1.4            "Confidential Information" means the respective Confidential Information of ALL LINK LIVE and MDS, as defined in Article VI, below.
 
1.5            "Contractor(s)" means any Person with whom ALL LINK LIVE enters a separate agreement to modify, conform and adapt the Licensed Technology for ALL LINK LIVE'S Business.
 
1.6            "Documentation" means all system documentation, operating instructions, logs and training manuals created by ALL LINK LIVE and reasonably necessary to implement ALL LINK LIVE'S Business under this Agreement.
 
1.7            "Excluded Technology" means those certain third-party software processes, programs and documentation necessary to the functionality and operation of the Licensed Technology and/or the Software and which the parties do not own and/or have the legal capacity to license to one another and which licenses the parties acknowledge ALL LINK LIVE may need to obtain to market the Software.
 
1.8            "Intellectual Property Rights" means all current and future worldwide patents, copyrights, mask work rights and trade secret rights, protections and the like available under the laws of any jurisdiction relative to the Licensed Technology, the Licensed Technology Derivative Work, the Documentation, and the Software which a party owns or which a party has the right to obtain or benefit from the same, whether now or in the future.
 
1.9            "Licensed Technology" means all research and development information, intellectual property (including intellectual property upon expiration or abandonment of patents), improvements, know-how, trade secrets, works of authorship, technical data, compilations, methods, processes, and/or Object Code relative to image and video compression applications, and any derivative applications thereof, which deliver, encode, decode, compress, record, store and/or host images or video content to which MDS and/or ESPRE owns the Intellectual Property Rights and which is necessary for and/or supports the Business, including, without limitation, the technology and patents described in Schedule 1.9 attached hereto.

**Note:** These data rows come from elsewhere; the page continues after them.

We ran rev-vdW-DF2 on Cu_5/Si(100)-p(2×2), clean, asymmetric dimers (unreacted with the surface) (remark: the same calculation in r2SCAN+rVV10 missed its lab check; an atom lies within the surface; rests on an intact structure that is metastable against reacting with the surface) and found that its energy of the heaped or upright form less the flat-lying form is 0.36 eV.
* Na₃BiO₄ in #13: r2SCAN + SOC valence spin splitting 0.00 meV, valence spin splitting coefficient α 0.00 eV Å, conduction spin splitting 0.00 meV, conduction spin splitting coefficient α 0.00 eV Å
* Li(O2)4 in R-3m: r²SCAN permittivity at 633 nm (ε1) 1.9, permittivity at 633 nm (ε2) 0.02
* La8Sc2In in C2/m: r²SCAN shear modulus 18.9 GPa, Young's modulus 46.9 GPa, Poisson ratio 0.24, density 5.93 g/cm³, hydrostatic bulk modulus 29.9 GPa, universal anisotropy index 0.77
* pyrite-type osmium diselenide: HSE06 calculated band gap 0.5 eV
* Ca₂V₂O₇(O₂) in #15: HSE06 sizes of the largest moments within atomic spheres (O) 0.56 μB
* C₈H₉NO₅S in #2: r2SCAN+rVV10 mean Bader basin volume (C) 8.4 Å³, mean Bader basin volume (H) 3.9 Å³, mean Bader basin volume (O) 16.9 Å³, mean Bader basin volume (N) 13.7 Å³, mean Bader basin volume (S) 23.2 Å³
* C₁₉H₁₂O₂S₂ in #15: r2SCAN+rVV10 hole mass (at 7° from c) 5.6 m_e, hole mass (at 7° from the normal to the bc plane) 6.5 m_e, hole mass (along b) 8.9 m_e
* Y₂ScZrSb₄ in #10: r2SCAN+rVV10 shear modulus 44.8 GPa, Young's modulus 112 GPa, Poisson ratio 0.25, density 6.15 g/cm³, hydrostatic bulk modulus 75.7 GPa, universal anisotropy index 1.3
* Ba₂CaAu₄Ga₃ in #115: r²SCAN electrons per atom (filled shells, Ba 5p) 6.0, band centre from the Fermi level (filled shells, Ba 5p) -13.78 eV, electrons per atom (filled shells, Au 5d) 9.7, band centre from the Fermi level (filled shells, Au 5d) -4.82 eV, electrons per atom (filled shells, Ga 4s) 1.6, band centre from the Fermi level (filled shells, Ga 4s) -6.07 eV
* Sr₂CaAu₆ in #191: r²SCAN width of hyperbolic range 0.19 eV, mean interband ε2 from 800 to 2500 nm 7.5
* HfCr2Al5 in I4/mmm: r²SCAN resistivity times mean free path along worst axis 28.7 ×10⁻¹⁶ Ω m²
* TiPd3Pt4 in I4/mmm: r²SCAN colour CIELAB (L*) 86, colour CIELAB (a*) 1, colour CIELAB (b*) 4, colour CIELAB (C*) 4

[PBE] HfN on nitride planes Al·Al·Al·Al·Al·Al·Al·Al·Al·Al on GaN at −2% strain (remark: planes in order from the GaN): min. buckling of a nitride atomic layer = 0.60 Å, 2DEG depth = 11.1 Å, subband spacing = 0.336 eV
[PBEsol] TiN on nitride planes Al·Al·Al·Al·Al·Al·Al·Al·Al on GaN at −2.4% strain, In in channel plane 3 (remark: planes in order from the GaN): min. buckling of a nitride atomic layer = 0.60 Å, 2DEG depth = 5.76 Å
First-principles data

Calculations on WZ indium phosphide with PW91 yield an elastic constant C33 of 120.2 GPa and an elastic constant C44 of 26.21 GPa.
Calculations on SnO (tin monoxide) [P4/nmm] (on the lattice of PbO) with rev-vdW-DF2 yield an elastic constant C33 of 11.48 GPa, an elastic constant C44 of 14.33 GPa and a Poisson's ratio (Hill average) of 0.129.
With HSE, we obtain for a substitutional Ga impurity at the Al site (6-fold site) in Ti-Al compound Ti6Al7 (R-3m, #166) (1 in 28) a density of states within about 0.4 eV of the Fermi level of 0.377 states/eV per atom.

Simulation summary

| formula | space group | system | method | calculated band-gap energy [eV] |
|---|---|---|---|---|
| LiYSe2 | Cm | - | HSE | 1.5 |
| hexagonal LiAgO | P$\bar{6}$m2, #187 | - | HSE | 0.8 |
| orthorhombic TlIn$_{3}$I$_{2}$Br$_{2}$ | Pmm2, #25 | - | HSE | 1.6 |
| KCO3 | P-1 | - | HSE | 6.7 |
| NaSCN | R3m | - | HSE | 5.1 |
| orthorhombic LiNbAs | Pnma, #62 | - | r²SCAN | 0.0 |
| rhombohedral ScI$_{3}$ | R$\bar{3}$, #148 | NM calculation | r²SCAN | 2.5 |
| cubic BaNbO$_{3}$ | - | - | PBE0 | 0.0 |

crystal; space group; case; theory; remark; result
RhCo4Ga5; P4/mmm; -; DFT (r2SCAN); doubtful; "spin polarisation near the Fermi level 31.04 %; shear modulus (Hill average) 77.18 GPa; Young's modulus (Hill average) 203.7 GPa; elastic constant C11 260.6 GPa; elastic constant C12 149.1 GPa; elastic constant C13 163.1 GPa"
RuTiZr₂N₄; P2₁/m, #11; neutral Zr monovacancy (V(Zr)) (site 2 of 2), 32-atom simulation cell, with respect to the elemental phases; MACE-MPA-0 (machine-learned potential); -; formation energy 3.4 eV
BiInMg₁₄; P4/mmm, #123; -; DFT (r2SCAN); -; density of states within about 0.4 eV of the Fermi level 0.391 states/eV per atom
Co3Ru3Ni2Cu6; Amm2; -; DFT-PBEsol; -; formation energy 0.2 eV per atom
PdRhFe(110) surface; P4/nmm, #129; t_film = 5.7 Å; HSE12; -; "density of states within about 0.2 eV of the Fermi level 0.338 states/eV per atom; spin polarisation near the Fermi level -23.89 %; largest spin moment on one atom 3.775 μB"
Pd₃CoSe₆; R3̄, #148; -; PET-OMat-S (machine-learned potential); -; formation energy -0.3 eV per atom
In2AlPAs2; P-3m1; -; hybrid DFT (HSE06); -; density of states within about 0.4 eV of the Fermi level 0.369 states/eV per atom
ordered Cs₀.₅K₀.₅CdP(112̄0) surface; P3̄m1, #164; t_film = 4.4 Å; DFT-PBEsol; -; electron affinity 1.2 eV
AuSbTe(110) surface; C2/c, #15; t_film = 4.2 Å; hybrid DFT (HSE06); -; computed band gap 1.1 eV
Zr₂N₂O; C2/m, #12; neutral N monovacancy (V(N)) (5-fold site), 30-site supercell; hybrid DFT (HSE06); -; "computed widest gap near the Fermi level 1.363 eV; computed gap between filled and empty levels 0.000 eV"
MgZn3O4; Pmc21; N substituting for O (site 1 of 4), 6.25% N; DFT-PBEsol; -; "net spin moment of the cell 1 μB; largest spin moment on one atom 0.477 μB"
K2NiF4-type VSr₂O₄(100) surface; -; t_film = 9.4 Å; vdW-DF; -; magnetic moment 0.1 μB per atom
ordered W₀.₇₅Mo₀.₂₅Ge₀.₅Si₁.₅; C2/m, #12; Si-site Ga (Ga(Si)) (next to 3 Mo, 5 Si and 2 W), 1 out of 18; r2SCAN+D3(BJ)-ATM; -; density of states within about 0.4 eV of the Fermi level 0.172 states/eV per atom
ordered InP₀.₂As₀.₆Sb₀.₂(010) surface; Imm2, #44; t_film = 8.7 Å; HSEsol; -; ionization energy 5.1 eV
antifluorite Li₂O(311) surface; -; t_film = 13.8 Å; hybrid DFT (HSE06); -; surface energy 1.6 J/m²
AuNbHf; P4/nmm, #129; -; DFT (r2SCAN); -; computed band gap 0.0 eV
Cu₂MgP₂O₈; C2, #5; neutral O monovacancy (V(O)) (site 3 of 4), 52-site supercell; DFT-PBEsol; -; "net spin moment of the cell 6 μB; largest spin moment on one atom 0.607 μB"
AlGaNAs(100) surface; Pmn2₁, #31; t_film = 3.5 Å; HISS; -; ionization energy 6.3 eV
SnGeSi₄; Pm, #6; Si-site B (B(Si)) (site 4 of 8), 1 out of 16; DFT (r2SCAN); -; computed gap between filled and empty levels 0.000 eV
Ga₆Se₅S; P3m1, #156; neutral native Se interstitial (Seᵢ), 36-site supercell; r2SCAN+D3(BJ); -; largest shift of a host atom 0.733 Å
PtTi₂Si₂; P4/mbm, #127; -; hybrid DFT (HSE06); -; "density of states within about 0.4 eV of the Fermi level 0.402 states/eV per atom; shear modulus (Hill average) 105.0 GPa; Young's modulus (Hill average) 265.6 GPa; elastic constant C11 351.3 GPa; elastic constant C12 127.2 GPa; elastic constant C13 136.5 GPa"
RhMg₂Si; P6₃/mmc, #194; -; r2SCAN+rVV10; -; volume 17 Å³ per atom
CuIr₄La₂P₃; P4̄m2, #115; La-site Lu (Lu(La)), 1 out of 6; r2SCAN+D3(BJ)-ATM; -; density of states within about 0.4 eV of the Fermi level 0.359 states/eV per atom
ordered Sr₁.₅Ca₂.₅NiS₆; R32, #155; -; hybrid DFT (HSE06); -; formation energy -1.6 eV per atom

Simulation summary

r²SCAN-D4//ωB97X-D3(BJ) predicts that dissociative ionization of gaseous Ti(SH) to Ti + SH⁺ + 2 e⁻ by electron impact (remark: not checked against measurements; a ground state's spin is unsure) has a 0 K thermochemical threshold energy of 14.28 eV. r²SCAN-D4//ωB97X-D3(BJ) predicts that the gas-phase dissociative electron attachment e⁻ + Ru(PhEt)(cod) → Ru(PhEt)⁻ + cod (PhEt: ethylbenzene, cod: 1,5-cyclooctadiene) (remark: not checked against measurements) has a 0 K thermochemical threshold energy of 3.24 eV. r²SCAN+rVV10 on rescaled rev-vdW-DF2 geometries predicts that Mo in place of one Si atom in the top plane of the Si-terminated C49-TiSi2(021) surface (axes a < c < b) (remark: the same calculation in rev-vdW-DF2 missed its lab check on pure metals; the real surface would probably be partly covered by its own adatoms; metastable, as the impurity lies lower away from the site) has a Mo_Si defect formation energy with chemical potentials from solid Mo and solid Si of 2.04 eV and an energy change on moving the impurity to this site from an equivalent site 5.4 Å below the surface of 0.55 eV. ωB97X-D3(BJ) predicts that a reaction intermediate of Pt(CH3)2 + Si2H6 → Pt(SiH3)2(CH3)2 (oxidative addition, gas phase) (spin singlet, original and newly formed bonds coexisting) has a relative entropy at 298 K and 1 bar (vs. separated reactants) of -171.0 J/(mol K), a length of the shorter additional bond between the reactants (Pt-H) of 1.77 angstrom, a Mayer BO (Pt-H, shorter additional reactant–reactant bond) of 0.32, a platinum–hydrogen interatomic distance (longer additional reactant–reactant bond) of 1.78 angstrom, a Mayer bond order of the longer additional Pt-H bond between the two reactants of 0.32 and a Hirshfeld charge of the first reactant fragment of -0.04 e.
## strontium orthostannate (Pbam), neutral missing strontium atom (VSr), 28-atom supercell, elemental reference states
HSE06 hybrid DFT results
remark: doubtful: it includes the strain energy of another functional's geometry
formation enthalpy: 9.16 eV

## Y8CGe3Te4 (R-3m), neutral Y interstitial, 32-atom cell, from the pure elements
HSE06 hybrid DFT results
remark: doubtful: it includes the strain energy of another functional's geometry
formation enthalpy: 2.40 eV

## Ga₃Al₂N₄P (Cm), neutral missing gallium atom (VGa) (site 3 of 3), 30-atom supercell, elemental reference states
HSE06 hybrid DFT results
formation enthalpy: 2.83 eV

## In₂GaAs₂Sb (Pmm2), neutral missing arsenic atom (VAs) (site 3 of 4), 24-atom supercell, elemental reference states
MACE-MPA-0 (machine-learned potential) results
formation enthalpy: 2.08 eV

## Be2Cd2Zn3S7 (Cm), neutral Zn-on-Be antisite (site 1 of 2), 42-atom cell, from the pure elements
r2SCAN meta-GGA results
formation enthalpy: 0.27 eV

## Pb₄SnS₅ (C2/m), neutral missing lead atom (VPb) (site 1 of 2), 30-atom supercell, elemental reference states
rVV10 results
formation enthalpy: 1.92 eV

## In₂Al₂NAs₃ (Amm2), neutral missing arsenic atom (VAs) (site 2 of 2), 32-atom supercell, elemental reference states
DFT (PBEsol) results
formation enthalpy: 0.87 eV

## SnGe5Si8 (Cm), neutral Sn-on-Ge antisite (next to 1 Ge, 1 Si and 2 Sn), 28-atom cell, from the pure elements
DFT (PBEsol) results
formation enthalpy: 0.52 eV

Simulation summary

[SCAN] CaSO4 (space group F-43m, #216): volume = 25.3 Å3/atom [measured: CaSO4 (Cmcm): volume = 12.63 Å³/atom (diffraction)]
[r2SCAN+D3(BJ)] Al2TeSe (space group P63mc) (remark: without LO-TO splitting): highest optical phonon frequency at Γ = 451 cm-1
[DFT (LDA)] tantalum molybdenum platinum selenide (TaMoPt2Se8) (space group P-6m2, #187), -1.6% uniaxial strain along [1-100]: calculated band gap = 0.00 eV
[GFN1-xTB (tight binding)] SnSi4C5 (space group R3m, #160): directional harmonic mean hole mass ⟨1/mh*⟩⁻¹ = 1.187 m0, G_VRH = 122.1 GPa, Young's modulus (Voigt–Reuss–Hill average) = 304.2 GPa, C11 = 396.5 GPa, C12 = 127.8 GPa
[DFT-PBEsol] SiGe5N8 (space group Cc), -1.6% biaxial strain in the (001) plane: electron effective mass = 0.31 m0
[rev-vdW-DF2] copper tin oxide (CuSn3O4) (space group Fmm2, #42): enthalpy of formation = -1.20 eV atom⁻¹
[DFT-r2SCAN] lithium tantalum oxide (Li3TaO4) (space group Pmn2_1, #31), +0.5% uniaxial strain along [001]: unit-cell edge length a = 6.502 Å, lattice constant b = 5.599 Å, c-axis lattice parameter = 4.916 Å, density ρ = 4.932 g cm⁻³, average nearest-neighbor distance = 1.892 Å, min. Li–1NN distance = 1.950 Å
[DFT-PBEsol] scotlandite (PbSO3), +2.25% biaxial strain in the (010) plane, other dimensions held: directional harmonic mean hole mass ⟨1/mh*⟩⁻¹ = 3.668 m0, strain energy = 5.042 meV per atom, mean in-plane stress σ∥ (positive = tensile) = 2.704 GPa
[DFT-PBE] indium gallium aluminum nitride (InGaAl2N4) (space group I-42m, #121), +6.75% shear strain between [100] and [001]: average nearest-neighbor distance = 1.942 Å, min. Ga–1NN distance = 1.950 Å, maximum first-shell bond length around gallium = 1.998 Å
[PET-OMat-S (machine-learned potential)] CeRhCd2In3 intermetallic (space group P-4m2, #115), +3% biaxial strain in the (100) plane: volume = 24.8 Å3/atom
[DFT-PBE] Ti2V2Si3Sn (space group Pm): density ρ = 5.360 g cm⁻³, average nearest-neighbor distance = 2.496 Å, unit-cell edge length a = 5.012 Å, lattice constant b = 3.710 Å, c-axis lattice parameter = 6.675 Å, interaxial angle β in the conventional cell = 90.75 deg
[LDA+U] HfGeSi2O8 (space group I-4m2, #119): directional harmonic mean hole mass ⟨1/mh*⟩⁻¹ = 1.889 m0
[PBE+D2] antifluorite Li2Te: lowest optical phonon frequency at Γ (imaginary shown as negative) = 339.4 cm-1, average ε∞ = 5.016, n_avg (long-wavelength limit, mean over directions) = 2.240, birefringence (ne − no) = 0.000
[DFT-PBEsol] magnesium zinc oxide (MgZn3O4) (space group P3m1, #156), -1% biaxial strain in the (0001) plane (remark: without LO-TO splitting): highest optical phonon frequency at Γ = 597 cm-1
[PBE0@PBE] Sn2Ge3SiN8 (space group Pm, #6): calculated band gap = 3.15 eV
[DFT-HSE06] YSc2InN4 (space group P4mm), at 2.5 GPa: calculated band gap = 1.44 eV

Simulation summary

At the r²SCAN+rVV10 level, the monoclinic Mg2Cd2Te3Se (010) surface (space group Cm, no. 8) shows an ionisation energy of 5.84 eV.
At the HSE06 hybrid DFT level, Sr3Ga3Ge2NbO14 (space group P321) shows a formation energy of -2.43 eV atom⁻¹.
According to r2SCAN meta-GGA, orthorhombic Sr3Hg3Sn2 (space group Cmcm, no. 63) has a rigidity modulus of 24 GPa and a Young's modulus of 60 GPa.
At the r2SCAN meta-GGA level, the orthorhombic InO (001) surface (space group Pbca, no. 61) shows an ionisation energy of 5.82 eV.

Compound; Symmetry; System; Functional; E_vac − E_CBM [eV]
Cd3S2Te(11-20); P3m1, no. 156; 6.4 Å thick; vdW-DF-cx; 3.90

The Licensed Technology also includes all Updates and Upgrades. Notwithstanding the foregoing, the term "Licensed Technology" shall not include any technical data, methods, processes and software source code comprising the Excluded Technology. The source code and associated tools will be placed in an escrow account that will be governed by the rules for corporate survivability.
 
1.10          "Licensed Technology Derivative Work" means any adaptation of, improvement of, addition to or deletion from the substance or structure of the Licensed Technology by ALL LINK LIVE or its Contractors for the Business, including, without limitation, the Intellectual Property Rights described in Schedule 1.10.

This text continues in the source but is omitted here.